→ TO DO: According to the film review below, what was MARS ATTACKS! based on?

Ain't It Cool News (www.aintitcool.com)
Review

Harry says Take The Lit Candle Out Of Your Ass and see THE WOLF OF WALL STREET! And be prepared to laugh & gasp!

 

I didn’t expect the citizenry of the United States to fully embrace Martin Scorsese’s new masterpiece of cinema, THE WOLF OF WALL STREET.  With 18 years of film coverage, if there’s one thing I absolutely know about this country – it is that Black Comedies do not play.

 

This isn’t something new.  The very first day I launched AICN, I wrote a piece about my anticipation for INDEPENDENCE DAY and MARS ATTACKS!  I had read both scripts, but ID4 was not only releasing first, but was releasing on the most perfect release date for a movie ever.   The Olympics were getting ready to launch and the world was going to eat a lot of popcorn.  But MARS ATTACKS!, which was dearer to my heart.  Based on Gum Cards of long ago, gum cards that parents, teachers and religious deacons loathed.  The wanton gleeful heinous acts of death, all of which were meant to cause giggles and laughs were lost on them.   MARS ATTACKS! was seen as a disappointment.   I can also remember the US choking on Terry Gilliam’s FEAR AND LOATHING IN LAS VEGAS and the Coen Brothers’ BIG LEBOWSKI.   Hard to imagine when all 3 films are pretty much loved universally now…  but upon release…  that was not the case.   In fact, Tim Burton, Terry Gilliam and the Coen Brothers all got slapped around by the larger audiences and the more reserved critics of the country.

→ INPUT DATA:
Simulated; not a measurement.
{"formula": "CaAlF5", "space_group": "C2/c", "property": "point defect", "of": {"defect": "interstitial Ca"}, "method": {"name": "r²SCAN supercell at one k-point, searched from several starting structures in PBEsol, corrected for its size, and set against HSE06's band edges", "program": "VASP 6.6.1, with our DFT code for the band edges and the permittivity, and pydefect 0.10.1 for the correction", "known_error": "This sort of defect wasn't checked systematically, but donors' levels deeper than 0.1 eV were 0.4 eV from measured ones on average, and anion vacancies' 0.6 eV; formation energies were 0.5 eV off for Schottky and Frenkel pairs, nearly all in halides, and a like calculation of neutral oxygen vacancies was 0.8 eV off."}, "notes": ["Charges from +2 to 0 were calculated, in a supercell of 70 atoms whose images lie 9.7 Å apart. There, at one mean-value k-point, away from Γ, VASP relaxed seven defect structures with PBEsol, and then, with r²SCAN, the best at each charge that the defect held. A relaxation stops, often at its first step in the second functional, once it is predicted to gain under 4 meV more in the first or 8 meV in the second, and that gain is counted. One that runs out of steps may have up to 50 meV left. The size correction (after Kumagai and Oba) uses a static permittivity of 4.4 to 6.6 by axis.", "The remaining notes are on the crystal's structure and ground state.", "The gap of a halide in r²SCAN is typically 25 to 35% too narrow, by our tests."], "caution": "Some of these results are doubtful; see the notes after them.", "values": {"host_band_gap_eV": 9.63, "stable_charges": [2, 1, 0], "further_charges_may_be_stable": true, "transition_levels": [{"charges": "+2/+1", "above_valence_band_eV": 7.84, "below_conduction_band_eV": 1.79}, {"charges": "+1/0", "above_valence_band_eV": 8.94, "below_conduction_band_eV": 0.7}], "formation_energy_with_fermi_level_at_valence_band_top_eV": {"+2": -9.88, "+1": -2.04, "0": 6.9}, "formation_energy_with_fermi_level_in_mid_gap_eV": -0.25, "growth_for_these_energies": {"favours_the_defect": "most", "chemical_potentials_from_elements_at_0_K_eV": {"Ca": -2.42}, "in_equilibrium_with": ["the phases into which the crystal would decompose, in its place", "elemental Al", "solid AlF₃ from the Materials Project", "solid CaF₂ from the Materials Project"]}, "opposite_growth": {"chemical_potentials_from_elements_at_0_K_eV": {"Ca": -10.55}, "in_equilibrium_with": ["the phases into which the crystal would decompose, in its place", "F₂ gas at 1000 K and 1 bar", "solid CaF₂ from the Materials Project"], "adds_to_formation_energy_eV": 8.14}, "unpaired_electrons": {"+2": 0, "+1": 1, "0": 0}, "capture_of_a_carrier": {"charge_before": 1, "captures": "hole", "zero_phonon_line_eV": 7.84, "relaxation_energy_eV": 1.85, "mean_phonon_energy_meV": 45, "huang_rhys_factor": 41.0, "classical_barrier_to_nonradiative_capture_eV": 4.86, "emission_peak_if_radiative_eV": 6.0, "emission_width_at_300_K_eV": 0.81}}, "structure": {"cell": {"a": 8.722, "b": 6.311, "c": 7.324, "beta": 114.95}, "sites": [["Ca", "4e", 0, 0.4553, 0.25], ["Al", "4a", 0, 0, 0], ["F", "4e", 0, 0.0598, 0.25], ["F", "8f", 0.0123, 0.2836, 0.9725], ["F", "8f", 0.2219, 0.0188, 0.6139]], "relaxed_in": "r²SCAN", "starting_structure": "a measured one from the Crystallography Open Database"}, "ground_state": {"method": "r²SCAN", "program": "our DFT code", "energy_above_hull_meV_per_atom": 5, "magnetic_order": "none"}, "notes_on_the_results": {"notes": ["Aligned by the mean electrostatic potential, HSE06's valence-band top lies 1.11 eV below r²SCAN's, and its conduction-band bottom 0.31 eV above r²SCAN's, whose gap is 8.21 eV with the supercell's settings. Unless it is said below, a deep level stays put while those edges move, so its depth changes by that edge's shift.", "At a charge of +2, it has 7 F at 2.19 to 2.33 Å. At a charge of +1, with one unpaired electron and 46% of the atoms' spin on one Ca, it has 7 F at 2.24 to 2.46 Å. At a charge of 0, it has 7 F at 2.28 to 2.63 Å.", "These energies put the crystal 5 meV per atom above its competing phases of other formulas, which is within the functional's error, so it is taken as level with them, which narrows the chemical potentials' range or fixes them. From its element at 0 K, whatever else that would form, it costs 2.41 eV less.", "At a charge of +1 the defect can capture a hole from the valence-band top, which frees 7.84 eV. The atoms then move, by 5.6 amu^½ Å in mass-weighted distance, and give 1.85 eV to phonons, so the emission peaks at 6.00 eV. Of that relaxation, 0.63 eV is the correction for the cell's size, mostly for the ions' polarisation beyond it. The motion and its forces are only those within the cell. By the forces that set off that motion, the phonons' mean energy is 45 meV, and so the Huang–Rhys factor is 41. That makes the band 0.68 eV wide at half its height in the cold, and 0.81 eV at 300 K. The two states' parabolas cross 4.9 eV up, which is the classical barrier to capture without light. Any error in HSE06's gap passes into these energies. Stiff modes rule the phonons' mean energy, so the Huang–Rhys factor is a lower bound. The hole is taken from its band's edge, though by this method it first traps itself in this crystal, by 1.73 eV, which would lower the zero-phonon line by as much. In our tests in GaN, this method's emission peaks were 0.15 to 0.9 eV too low.", "No run was made at a negative charge, since the search stops where PBEsol shows no level of the defect's own for more electrons, so such a state isn't ruled out.", "F₂ is taken as no richer than at 1000 K and 1 bar, and all else is at 0 K. With the Fermi level less than 4.94 eV above the valence-band top its energy is below zero, so it would form until it had pushed the Fermi level back.", "The size correction reaches 1.8 eV, so the energy at a charge of +2 is less sure. Only its likeliest places were calculated, so a lower one may have been missed. Only the nearest neighbours are listed, so longer bonds may be left out. HSE06 often makes so wide a gap too narrow, by a few tenths of an eV or, in the widest, by over 2 eV, so levels may lie further from one edge or both than is given, and one just inside the true gap may be missed. The edges' error also passes into the formation energies of charged states, and of those with a shallow or localised carrier."]}, "run_times": {"this_property": ["Our DFT code, r²SCAN single point (14 atoms, 60 k-points): 7 s on 4 vCPUs (AMD EPYC).", "Our DFT code, HSE06 single point with band energies (14 atoms, 32 k-points, bands at 2 k-points): 44 s on 16 vCPUs (AMD EPYC).", "Our DFT code, r²SCAN single point with band energies (14 atoms, 100 k-points, bands at 4 k-points): 11 s on 4 vCPUs (AMD EPYC).", "Our DFT code, r²SCAN DFPT Γ-point phonons, permittivity and Born charges with their ground state (14 atoms, 60 k-points, further k-points of its own for the field's response): 19 s on 16 vCPUs (AMD EPYC).", "pydefect, finite-size charge corrections, 9 runs: 2 to 3 s each on 4 vCPUs (AMD EPYC), summing to 23 s.", "Its runs, timed or not, include those on the perfect crystal, and any on an element, but not those behind its hull of competing phases."]}}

→ RESULT FOR THIS TASK: Gum cards of long ago.